Motivated by these concerns, recent work by Terashima et al.1 demonstrates the utility of analytical surface science for elucidating the relationship between the chemical/interfacial composition of a material system and the thermodynamic forces driving the movement of electrical charges within it. Specifically, they study the key ingredients of an all-solid-state battery. They examine a family of nickel-containing lithium-based cathodes (NCM’s) being developed for electric vehicles, a sulfide-based solid electrolyte, and a lithium niobate capping layer which is used to protect the NCM cathodes against deleterious side reactions with the sulfide solid electrolyte.  The key physical and chemical insight underlying this work is that most of the processes (excluding ion current) in a battery are electrochemical charge transfers occurring at the interfaces between dissimilar materials. When current is flowing inside a battery, the Fermi levels (EF) of each of the materials are equilibrated; therefore, if the ionization potential (IP, i.e. the energy required to remove an electron), the electron affinity (EA, i.e. the energy released when an electron is added to a material), and the energetic positioning of the Fermi level are known for both materials at an interface, one has all of the information to understand the thermodynamics of electron/hole transport across that interface. 

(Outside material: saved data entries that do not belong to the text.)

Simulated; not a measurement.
{"formula": "LaMgPt2P2", "space_group": "P-3m1", "property": "optical response and colour of a metal", "method": {"name": "r²SCAN", "program": "dft", "known_error": "In our tests on 21 metals, its reflectance near 633 nm missed the measured one by 4 percentage points in the median, but by 19 to 28 in copper, TiN and AuAl₂, and in an earlier test by 38 in VN."}, "notes": ["The spectrum is that of independent particles, without local fields or spin–orbit coupling. The free electrons' damping isn't calculated, but taken as 0.1 eV. The transitions between bands are smeared by 0.1 eV, and their lifetimes, which would smooth peaks and dips, are left out.", "A reflectance is a flat surface's at normal incidence, and the colour is that of its mirror reflection in daylight. They and ε are means over polarisations. The film is free-standing and has that mean ε, and the sunlight is AM1.5G. The sphere is far smaller than the wavelength, and a value for a range is a mean over photon energy. The dip is the lowest clear local minimum from 390 to 750 nm, and its place is only rough.", "r²SCAN misplaces the f levels of La, so the transitions from or to them are unreliable.", "The lowest plasmon is taken as the first energy at which ε₁ rises through zero with an ε₂ under 2, or under 5 if that zero is sharp. The strongest peak of energy loss can lie far higher. Over 8 eV ε₁ often grazes zero, so the plasmon can be many eV wide, and another zero could have counted. Its energy hasn't been tested against measurement."], "structure": {"cell": {"a": 4.095, "c": 7.788}, "sites": [["La", "1a", 0, 0, 0], ["Mg", "1b", 0, 0, 0.5], ["Pt", "2d", "1/3", "2/3", 0.2873], ["P", "2d", "1/3", "2/3", 0.7421]], "relaxed_in": "r²SCAN", "starting_structure": "a calculated one from the Alexandria database"}, "values": {"unscreened_plasma_energy_of_free_electrons_eV": 4.26, "least_unscreened_plasma_energy_over_polarisations_eV": 1.65, "polarisation_of_plasmon_and_onset": "across c", "lowest_plasmon_eV": 16.07, "interband_onset_eV": null, "reflectance_percent": {"450 nm": 37, "550 nm": 37, "633 nm": 40, "650 nm": 41}, "permittivity_at_633_nm": {"ε1": 1.8, "ε2": 11}, "dip_in_reflectance": {"wavelength_nm": 480, "reflectance_percent": 36}, "interband_ε2": {"0.5 eV": 24, "0.75 eV": 29, "1 eV": 28, "1.25 eV": 17, "1.5 eV": 12, "2 eV": 10, "3 eV": 10, "5 eV": 7.7}, "colour_CIELAB": {"L*": 68, "a*": 2, "b*": 2, "C*": 2}, "sunlight_absorbed_by_an_opaque_piece_percent": 50, "daylight_through_a_10_nm_film_percent": 40, "width_of_hyperbolic_range_eV": 0.0, "absorption_of_a_small_sphere_in_water_um2_per_um3": {"400 to 700 nm": 17, "700 to 1350 nm": 8.9}, "mean_interband_ε2_from_800_to_2500_nm": 22}, "ground_state": {"method": "r²SCAN", "program": "dft", "energy_above_hull_meV_per_atom": 45, "magnetic_order": "none"}, "notes_on_the_results": {"notes": ["The free electrons' plasma energy is 4.26 eV (5.1 across c and 1.7 along c). The plasmon is given for light polarised across c, where the crystal conducts best. That polarisation's ε₁ first rises through zero at 1.79 eV, but with an ε₂ of 12 that is too damped to count as a plasmon. The lowest zero that is sharp, or has little loss, is the plasmon at 16.07 eV.", "Up to 8 eV, the mean ε₂ of the transitions between bands has a local peak of 32 at 0.9 eV. For light polarised across c, the ε₂ of the transitions between bands is already over 1 at 0.3 eV, the lowest energy that is looked at, so no onset is given. A clear window, in which it stays under 1 just above the plasmon, is looked for only where the plasmon lies under 5 eV.", "At 633 nm, depending on the polarisation, it reflects 42% across c and 35% along c, a contrast of 7 points.", "The absorption of a small sphere of it in water has no strong, clear peak between 0.5 and 5 eV, but rises to 50 μm² per μm³ by 5 eV. The sphere's plasmon needs ε₁ near −3.5 and a small ε₂.", "From 0.3 eV, the lowest energy that is looked at, to 1.03 eV, ε₁ is negative for one polarisation and positive for another, and that is the widest of several such stretches. But to count as hyperbolic it has to be larger in size than ε₂ in both, and no such range is 0.05 eV wide. Within that stretch it comes nearest at 0.76 eV, where ε is −16 + 35i across c and 11 + 32i along c."]}, "run_times": {"this_property": ["r²SCAN single point with independent-particle optics (6 atoms, 576 k-points, 91 bands, k·p interpolation between the k-points): 67 s on 4 vCPUs (AMD EPYC)."]}}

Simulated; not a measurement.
{"formula": "CaZrPt2As2", "space_group": "P6_3/mmc", "property": "relaxed structure and formation energy", "method": {"name": "r²SCAN", "program": "dft", "known_error": "On compounds other than oxides and halides in our tests, it missed measured formation enthalpies by 0.06 eV per atom and volumes by 1.6% on average. Its competing phases and elements may have used any of our builds. Put on one zero, their energies agreed within 0.13 meV per atom in nine of ten, but about one magnetic run in fifty ended in another state."}, "notes": ["A learned potential took the relaxation's first steps, and DFT finished it. No distortion of lower symmetry was looked for, except any that an order of spins or orbitals brings, so the crystal may be unstable against one.", "The values with spin–orbit coupling rest on a further run, with no atom moved. All the others leave it out.", "The hull is built from a list of measured and predicted phases of these elements, in the same method. Most of those were relaxed by a learned potential and then loosely by DFT, which in a few left the potential's cell as it was.", "In our tests the cohesive energies of 22 transition metals missed by 0.4 eV per atom on average, and a compound carries its elements' errors in proportion.", "The states at the Fermi level are averaged over about 0.1 eV.", "Our list of phases has no other structure of this formula, so none was compared."], "structure": {"cell": {"a": 4.208, "c": 15.458}, "sites": [["Ca", "2a", 0, 0, 0], ["Zr", "2b", 0, 0, 0.25], ["Pt", "4f", "1/3", "2/3", 0.1544], ["As", "4f", "1/3", "2/3", 0.6196]], "relaxed_in": "r²SCAN", "before_relaxation": {"source": "a calculated one, made by putting other elements into a structure from the Materials Project or the Crystallography Open Database and relaxing it with the learned potential PET-OMat", "space_group": "P6_3/mmc", "cell": {"a": 4.259, "c": 15.293}, "sites": [["Ca", "2a", 0, 0, 0], ["Zr", "2b", 0, 0, 0.25], ["Pt", "4f", "1/3", "2/3", 0.1562], ["As", "4f", "1/3", "2/3", 0.6213]]}}, "values": {"formation_energy_eV_per_atom": -1.14, "energy_above_hull_meV_per_atom": 35, "cohesive_energy_eV_per_atom": 5.29, "band_gap_eV": 0.0, "states_at_fermi_level_per_eV_per_atom": 0.38, "unenhanced_sommerfeld_coefficient_mJ_per_K2_per_mol_of_atoms": 0.9, "density_g_per_cm3": 9.4, "volume_Å3_per_atom": 19.76, "magnetic_order": "none", "formation_energy_with_spin_orbit_eV_per_atom": -1.131, "band_gap_with_spin_orbit_eV": 0.0, "states_at_fermi_level_with_spin_orbit_per_eV_per_atom": 0.4, "dimensions_of_bonding": 3, "is_polar": false, "nearest_neighbours_Å": {"Pt–As": 2.49, "Zr–Pt": 2.84, "Ca–As": 3.05}, "neighbours": {"Ca": "6 As at 3.05 Å [CaAs₆ octahedron]", "Zr": "6 Pt at 2.84 Å and 6 As at 3.16 Å", "Pt": "3 As at 2.49 Å, 3 Zr at 2.84 Å and 1 Pt at 2.96 Å", "As": "3 Pt at 2.49 Å, 3 Ca at 3.05 Å and 3 Zr at 3.16 Å"}, "shortest_distances_of_other_pairs_Å": {"Ca–Pt": 3.41, "Ca–Zr": 3.86}, "lowest_mixture_of_other_formulas": [{"formula": "CaZrAs2", "space_group": "R-3m", "share_of_atoms": 0.37, "formation_energy_eV_per_atom": -1.407, "structure_is_from": "Alexandria"}, {"formula": "ZrPt3", "space_group": "P6_3/mmc", "share_of_atoms": 0.296, "formation_energy_eV_per_atom": -1.119, "structure_is_from": "the Materials Project"}, {"formula": "CaPtAs", "space_group": "I4_1md", "share_of_atoms": 0.222, "formation_energy_eV_per_atom": -1.153, "structure_is_from": "Alexandria"}, {"formula": "PtAs2", "space_group": "Pa-3", "share_of_atoms": 0.111, "formation_energy_eV_per_atom": -0.592, "structure_is_from": "the Materials Project"}], "energy_above_that_mixture_meV_per_atom": 35}, "notes_on_the_results": {"notes": ["Through its 6 As, Ca shares faces with 2 Zr, edges with 6 Ca and 6 Pt, and corners with 12 Zr and 6 Pt. Through its 6 As, Zr shares faces with 2 Ca, edges with 6 Zr and 6 Pt, and corners with 12 Ca and 6 Pt. Through its 3 As, Pt shares edges with 3 Ca and 3 Zr, and corners with 3 Ca, 3 Zr and 6 Pt (Pt–As–Pt 115°).", "The formation energy is relative to fcc Ca, ω-Zr (lower in r²SCAN than its usual form), fcc Pt and black As (not its usual form).", "No lower state came from starting with parallel or opposed spins."]}, "run_times": {"relaxation_and_ground_state": ["The learned potential PET-MAD, first guess at the structure, which DFT may not use (12 atoms): 10 s on 4 vCPUs (AMD EPYC).", "r²SCAN single point, 12 runs: from 8 s (12 atoms, 243 k-points, light settings) to 3.3 min (24 atoms, 162 k-points, spin-polarised, light settings) on 4 vCPUs, summing to 8.2 min.", "r²SCAN relaxation, 2 runs (12 atoms): 15 s (243 k-points, 6 steps) and 26 s (576 k-points, 4 steps) on 4 vCPUs.", "r²SCAN single point with band energies (12 atoms, 300 k-points, bands at 108 k-points): 15 s on 16 vCPUs (AMD EPYC).", "r²SCAN single point with density of states (12 atoms, 98 k-points, 784-point k-mesh for the density of states): 16 s on 4 vCPUs (AMD EPYC 9R45).", "r²SCAN+SOC single point with density of states (12 atoms, 98 k-points, 784-point k-mesh for the density of states): 45 s on 4 vCPUs (AMD EPYC).", "Together these used 44 vCPU-minutes."]}}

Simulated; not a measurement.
{"formula": "Na3Th2PaTe6", "space_group": "C2/m", "property": "magnetic ground state among collinear orders", "method": {"name": "r²SCAN+rVV10", "program": "dft", "known_error": "On compounds of Ce, Yb and the actinides in our tests, it told rightly whether a magnet has a net moment or is an antiferromagnet in 29 of 41, and gave moments to 30 of 43 that have no magnetic order. Its competing phases and elements may have used any of our builds. Put on one zero, their energies agreed within 0.13 meV per atom in nine of ten, but about one magnetic run in fifty ended in another state."}, "notes": ["The moments are spins alone, and a site's is that within a sphere whose radius is about 0.4 of its atom's shortest bond.", "The values with spin–orbit coupling rest on a further run, with no atom moved and the spins started along c. All the others leave it out.", "Few compounds of Pa have been made, so a missing competing phase is likelier than usual.", "A partly filled 5f shell has several states in r²SCAN, and a calculation can end in one that is up to 0.1 eV per atom above the lowest, with another gap and another ranking of the magnetic orders. In our tests, r²SCAN's volumes for metals with moments on uranium, plutonium or americium ran from 6% too small to 15% too large.", "The fillings of the 5f orbitals in these states weren't compared, so some of the difference between them may not be a coupling of the spins.", "DFT can miss strong correlation in the 5f bands of protactinium, so the real states at the Fermi level may be quite different.", "r²SCAN+rVV10 can give a metal moments that are too large, or that the real one lacks, and can choose the wrong order."], "caution": "Some of these results are doubtful; see the notes after them.", "values": {"magnetic_order": "antiferromagnetic", "kind_of_order_is_decided_in_this_method": true, "net_moment_μB_per_formula_unit": 0.0, "site_moments_μB": {"Th": [0.09, -0.09], "Pa": [1.51, -1.51]}, "with_spin_orbit": {"sizes_of_spin_moments_μB": {"Pa": 1.38}}, "without_it_on_the_same_k_points": {"sizes_of_spin_moments_μB": {"Pa": 1.52}}, "list_of_orders": [{"order": "spins opposed in all of the Pa–Pa pairs at 7.55 Å and none at 8.09 Å", "energy_meV_per_magnetic_atom": -32}, {"order": "spins opposed in half of the Pa–Pa pairs at 7.55 Å and none at 8.09 Å", "energy_meV_per_magnetic_atom": -24}, {"order": "the ground state's order (spins opposed in all of the Pa–Pa pairs at 7.55 Å and all at 8.09 Å)", "energy_meV_per_magnetic_atom": -24}, {"order": "spins opposed in half of the Pa–Pa pairs at 7.55 Å and all at 8.09 Å", "energy_meV_per_magnetic_atom": -22}, {"order": "parallel spins", "energy_meV_per_magnetic_atom": 0}]}, "structure": {"cell": {"a": 7.711, "b": 12.821, "c": 8.086, "beta": 106.97}, "sites": [["Na", "2a", 0, 0, 0], ["Na", "4g", 0, 0.3356, 0], ["Th", "4h", 0, 0.1765, 0.5], ["Pa", "2d", 0, 0.5, 0.5], ["Te", "4i", 0.2431, 0, 0.7387], ["Te", "8j", 0.2545, 0.3358, 0.7529]], "relaxed_in": "r²SCAN+rVV10", "starting_structure": "a calculated one from the Alexandria database"}, "ground_state": {"method": "r²SCAN+rVV10", "program": "dft", "energy_above_hull_meV_per_atom": 55}, "notes_on_the_results": {"notes": ["By their coarse meshes of k-points, the list's energies can be several meV off.", "The moments on protactinium are the spins alone, without the orbital moment, which opposes the spin and is usually as large or larger. The real moments on protactinium, and their order, may be quite different, and in many such metals they vanish.", "Spins are opposed in all of the Pa–Pa pairs at 7.48 Å and in none at 7.71 Å. With its spins parallel, the net moment is 2.94 μB per formula unit, which counts the spin outside the spheres too.", "This is the lowest state found from seven collinear starts. The list's distances and energies, per Pa, are from rougher runs with fewer k-points, on the structure relaxed from parallel spins. With the two compared states relaxed and with the full k-points, this state lies 54 meV per Pa below parallel spins. The order that is lowest in the list ends 6.0 meV per Pa above this one. The list leaves out further states, from −0.2 up.", "This order ends lower than in the list, after a relaxation that strains the crystal by up to 1.9% and shifts atoms by up to 0.06 Å.", "Spin–orbit coupling takes the ground state's density of states at the Fermi level from 0.35 to 0.42 per eV per atom."]}}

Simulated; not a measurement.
{"formula": "AgZn2GaTe4", "space_group": "I-42m", "property": "phonon spectrum", "method": {"name": "harmonic phonons by finite displacements in r²SCAN+rVV10", "program": "The DFT code for the forces and phonopy 4.13 for the interpolation, with our own scripts for the force constants and sums", "known_error": "In our tests of r²SCAN on insulators without moments, the highest optical frequency at Γ, without any longitudinal shift, was typically 1.3% from the measured one (91 crystals) and the entropy at 298 K 1.2% (62), with nine in ten within about 6 and 4%, but one soft polar mode was 30% too low."}, "notes": ["The force constants are from frozen waves at 4 distinct wavevectors, on a superlattice that is at least 12 Å across.", "The LO–TO splitting is from Born charges and ε∞ found by perturbation theory with r²SCAN.", "The optical frequencies at Γ are without the shift of the longitudinal modes.", "The sums over the modes are given whether or not the crystal survives to each temperature, and leave out anharmonicity and thermal expansion.", "An instability between the calculated wavevectors could be missed, as could a weak one to a uniform strain.", "The Debye temperature is that of a Debye spectrum with the same mean frequency, and can lie far from the usual one, which rests on the sound waves.", "The dispersion's lines are in the reciprocal axes of the conventional cell, and run from Γ up to the wave that doubles the primitive cell. A point with * is interpolated, which is least sure for the lowest branches, and can make a real mode imaginary. At ζ = 0 the longitudinal modes have their shift for that direction.", "Wavevectors q are in the reciprocal axes of the conventional cell.", "The values leave out spin–orbit coupling.", "The remaining notes are on the crystal's structure and ground state.", "r²SCAN+rVV10 puts Cu's and Ag's filled d levels too high, so such a compound's gap is typically 0.6 to 1.1 eV too narrow, and can close.", "With spin–orbit coupling a gap in r²SCAN+rVV10 is usually too narrow, so it needn't be nearer the real one than the gap without."], "values": {"has_imaginary_modes": false, "highest_frequency_cm-1": 220, "optical_frequencies_at_gamma_cm-1": [41, 41, 60, 65, 71, 71, 129, 130, 130, 132, 140, 145, 172, 172, 174, 176, 177, 177, 203, 203, 210], "highest_longitudinal_frequency_at_gamma_cm-1": 220, "frequencies_at_zone_boundary_cm-1": {"q = (1/2, 1/2, 0)": [34, 36, 37, 38, 43, 46, 66, 66, 107, 110, 121, 129, 137, 146, 150, 170, 171, 174, 178, 179, 180, 206, 209, 213], "q = (0, 0, 1)": [36, 36, 45, 45, 46, 52, 53, 53, 88, 92, 133, 133, 141, 142, 146, 168, 171, 171, 179, 179, 191, 210, 210, 219], "q = (1/2, 0, 1/2)": [39, 39, 45, 53, 56, 60, 69, 71, 93, 94, 116, 124, 135, 143, 148, 165, 167, 173, 175, 185, 188, 206, 209, 214]}, "dispersion_cm-1": {"(ζ, 0, 0)": {"ζ = 0": [0, 0, 0, 41, 41, 60, 65, 71, 71, 129, 130, 131, 132, 140, 145, 172, 172, 174, 176, 177, 185, 203, 210, 216], "ζ = 1/4*": [25, 28, 43, 45, 46, 60, 61, 71, 71, 119, 120, 133, 138, 142, 143, 167, 171, 173, 176, 181, 187, 205, 208, 215], "ζ = 1/2*": [38, 44, 44, 48, 58, 65, 67, 67, 86, 107, 108, 128, 131, 144, 148, 166, 167, 175, 176, 184, 187, 207, 209, 213], "ζ = 3/4*": [38, 41, 46, 51, 53, 56, 56, 60, 93, 97, 119, 130, 134, 143, 148, 166, 173, 174, 179, 182, 185, 209, 212, 214], "ζ = 1": [36, 36, 45, 45, 46, 52, 53, 53, 88, 92, 133, 133, 141, 142, 146, 168, 171, 171, 179, 179, 191, 210, 210, 219]}, "(ζ, ζ, 0)": {"ζ = 0": [0, 0, 0, 41, 41, 60, 65, 71, 71, 129, 130, 131, 132, 140, 145, 172, 172, 174, 176, 177, 185, 203, 210, 216], "ζ = 1/8*": [16, 20, 33, 41, 45, 61, 62, 70, 71, 122, 123, 135, 135, 141, 143, 169, 172, 173, 177, 179, 186, 204, 209, 215], "ζ = 1/4*": [29, 38, 41, 43, 56, 60, 65, 66, 70, 118, 119, 131, 140, 142, 144, 167, 171, 174, 177, 181, 185, 206, 208, 213], "ζ = 3/8*": [36, 38, 39, 41, 50, 51, 60, 69, 89, 120, 120, 125, 140, 144, 148, 169, 170, 175, 176, 180, 182, 208, 208, 212], "ζ = 1/2": [34, 36, 37, 38, 43, 46, 66, 66, 107, 110, 121, 129, 137, 146, 150, 170, 171, 174, 178, 179, 180, 206, 209, 213]}, "(0, 0, ζ)": {"ζ = 0": [0, 0, 0, 41, 41, 60, 65, 71, 71, 129, 130, 130, 132, 141, 145, 172, 172, 176, 177, 177, 185, 203, 203, 220], "ζ = 1/4*": [13, 13, 24, 42, 42, 59, 63, 69, 69, 131, 131, 131, 132, 136, 148, 172, 172, 175, 177, 177, 186, 204, 204, 220], "ζ = 1/2*": [25, 25, 43, 43, 45, 57, 59, 63, 63, 123, 132, 132, 134, 136, 148, 172, 172, 172, 178, 178, 188, 207, 207, 219], "ζ = 3/4*": [33, 33, 43, 43, 48, 54, 57, 57, 71, 108, 133, 133, 139, 140, 147, 169, 172, 172, 178, 178, 190, 209, 209, 219], "ζ = 1": [36, 36, 45, 45, 46, 52, 53, 53, 88, 92, 133, 133, 141, 142, 146, 168, 171, 171, 179, 179, 191, 210, 210, 219]}}, "density_of_states": {"bin_width_cm-1": 20, "percent_of_modes": [0, 8, 18, 9, 2, 8, 10, 8, 18, 7, 12]}, "mean_frequency_cm-1": 123, "mean_frequency_by_element_cm-1": {"Ag": 86, "Zn": 135, "Ga": 165, "Te": 116}, "debye_temperature_of_the_mean_frequency_K": 236, "widest_gap_cm-1": 14, "branch_groups": [{"branches": 15, "range_cm-1": [0, 151], "kinetic_energy_percent": {"Te": 58, "Ag": 20, "Zn": 15}}, {"branches": 6, "range_cm-1": [165, 191], "kinetic_energy_percent": {"Zn": 60, "Te": 39}}, {"branches": 3, "range_cm-1": [203, 220], "kinetic_energy_percent": {"Ga": 67, "Te": 30}}], "zero_point_energy_meV_per_atom": 22.9, "vibrational_free_energy_meV_per_atom": {"50 K": 21, "100 K": 15, "200 K": -13, "298 K": -51, "600 K": -214, "1000 K": -489}, "vibrational_entropy_J_per_K_mol_atoms": {"50 K": 7.7, "100 K": 18.2, "200 K": 33.0, "298 K": 42.4, "600 K": 59.5, "1000 K": 72.2}, "isochoric_heat_capacity_J_per_K_mol_atoms": {"50 K": 11.1, "100 K": 18.8, "200 K": 23.1, "298 K": 24.1, "600 K": 24.7, "1000 K": 24.9}, "isochoric_specific_heat_at_298_K_J_per_g_K": 0.235, "mean_on_site_force_constant_N_per_m": {"Ag": 60, "Zn": 82, "Ga": 130, "Te": 124}, "rms_displacement_along_one_axis_at_298_K_Å": {"Ag": 0.151, "Zn": 0.13, "Ga": 0.113, "Te": 0.112}, "rms_displacement_along_one_axis_at_0_K_Å": {"Ag": 0.05, "Zn": 0.051, "Ga": 0.046, "Te": 0.04}, "rms_displacement_by_axis_at_298_K_Å": {"Ag": {"c": 0.153, "perpendicular to c": 0.151}, "Zn": {"c": 0.131, "perpendicular to c": 0.13}, "Ga": {"c": 0.109, "perpendicular to c": 0.116}, "Te": {"c": 0.113, "perpendicular to c": 0.111}}}, "structure": {"cell": {"a": 6.201, "c": 12.104}, "sites": [["Ag", "2a", 0, 0, 0], ["Zn", "4d", 0, 0.5, 0.25], ["Ga", "2b", 0, 0, 0.5], ["Te", "8i", 0.2411, 0.2411, 0.3717]], "relaxed_in": "r²SCAN+rVV10", "starting_structure": "a guess, made by putting other elements into a structure that a learned potential had relaxed, and scaling its cell"}, "ground_state": {"method": "r²SCAN+rVV10", "program": "dft", "energy_above_hull_meV_per_atom": 5, "magnetic_order": "none"}, "notes_on_the_results": {"notes": ["The zone's boundary is listed only where a wave doubles the cell. The softest mode there has 49% of its kinetic energy on Te and 41% on Ag, and moves the atoms mostly perpendicular to c. Ag moves furthest."]}, "run_times": {"this_property": ["r²SCAN+rVV10 single point (8 atoms, 128 k-points): 22 s on 4 vCPUs (AMD EPYC).", "r²SCAN+rVV10 single point, 34 runs: from 11 s (8 atoms, 128 k-points) to 38 s (16 atoms, 64 k-points) on 16 vCPUs (AMD EPYC), summing to 12 min.", "r²SCAN DFPT permittivity and Born charges with their ground state (8 atoms, 5×5×5 k-mesh, further k-points of its own for the field's response): 54 s on 16 vCPUs (AMD EPYC).", "phonopy, phonon spectrum and thermal properties from given force constants (8 atoms): 2 s on 4 vCPUs (AMD EPYC).", "phonopy, phonon density of states from given force constants (8 atoms): 1 s on 4 vCPUs (AMD EPYC).", "phonopy, phonon dispersion from given force constants (8 atoms): 2 s on 4 vCPUs (AMD EPYC).", "Together these used 3.5 vCPU-hours."]}}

Figure 1: Thermodynamic information obtained from a combined LEIPS / UPS Experiment

The researchers extracted that exact information on the battery materials described above by applying two surface science techniques: Ultraviolet Photoemission Spectroscopy (UPS) and Low Energy Inverse Photoemission Spectroscopy (LEIPS).  In their UPS experiments, a UV photon (the 21.22 eV photon emitted from a helium 2pà1s transition in this case) ejects electrons from a material.  The highest energy electrons inside the material, those at the top of the valence band (VBM in Figure 1), leave with the highest kinetic energy and enable the measurement of the valence band onset relative to the Fermi level of the instrument. The researchers then apply a negative bias to the sample to accelerate electrons away from the sample, allowing for the measurement of electrons which can just barely manage to escape the material with the addition of the 21.22 eV energy. By definition, this is the vacuum level (EVAC), and it determines the exact positioning of the Fermi level in a gapped material when combined with the data from a LEIPS measurement.

A LEIPS experiment is effectively a UPS measurement run in reverse, in which an electron beam with known kinetic energy impinges onto the sample and those electrons enter the conduction band. A small fraction of those electrons then relaxes deeper toward the bottom of the conduction band, emitting a UV photon. By varying the energy of the incoming electron beam, one can map out the energy of the conduction band relative to the instrument's Fermi level and the material’s vacuum level. Finally, by combining the results of these two experiments, one arrives at the full thermodynamic picture of low energy occupied and unoccupied states available for charge transfer, the band gap, and the location of the material’s Fermi level within that gap, as illustrated by the energy diagram in Figure 1.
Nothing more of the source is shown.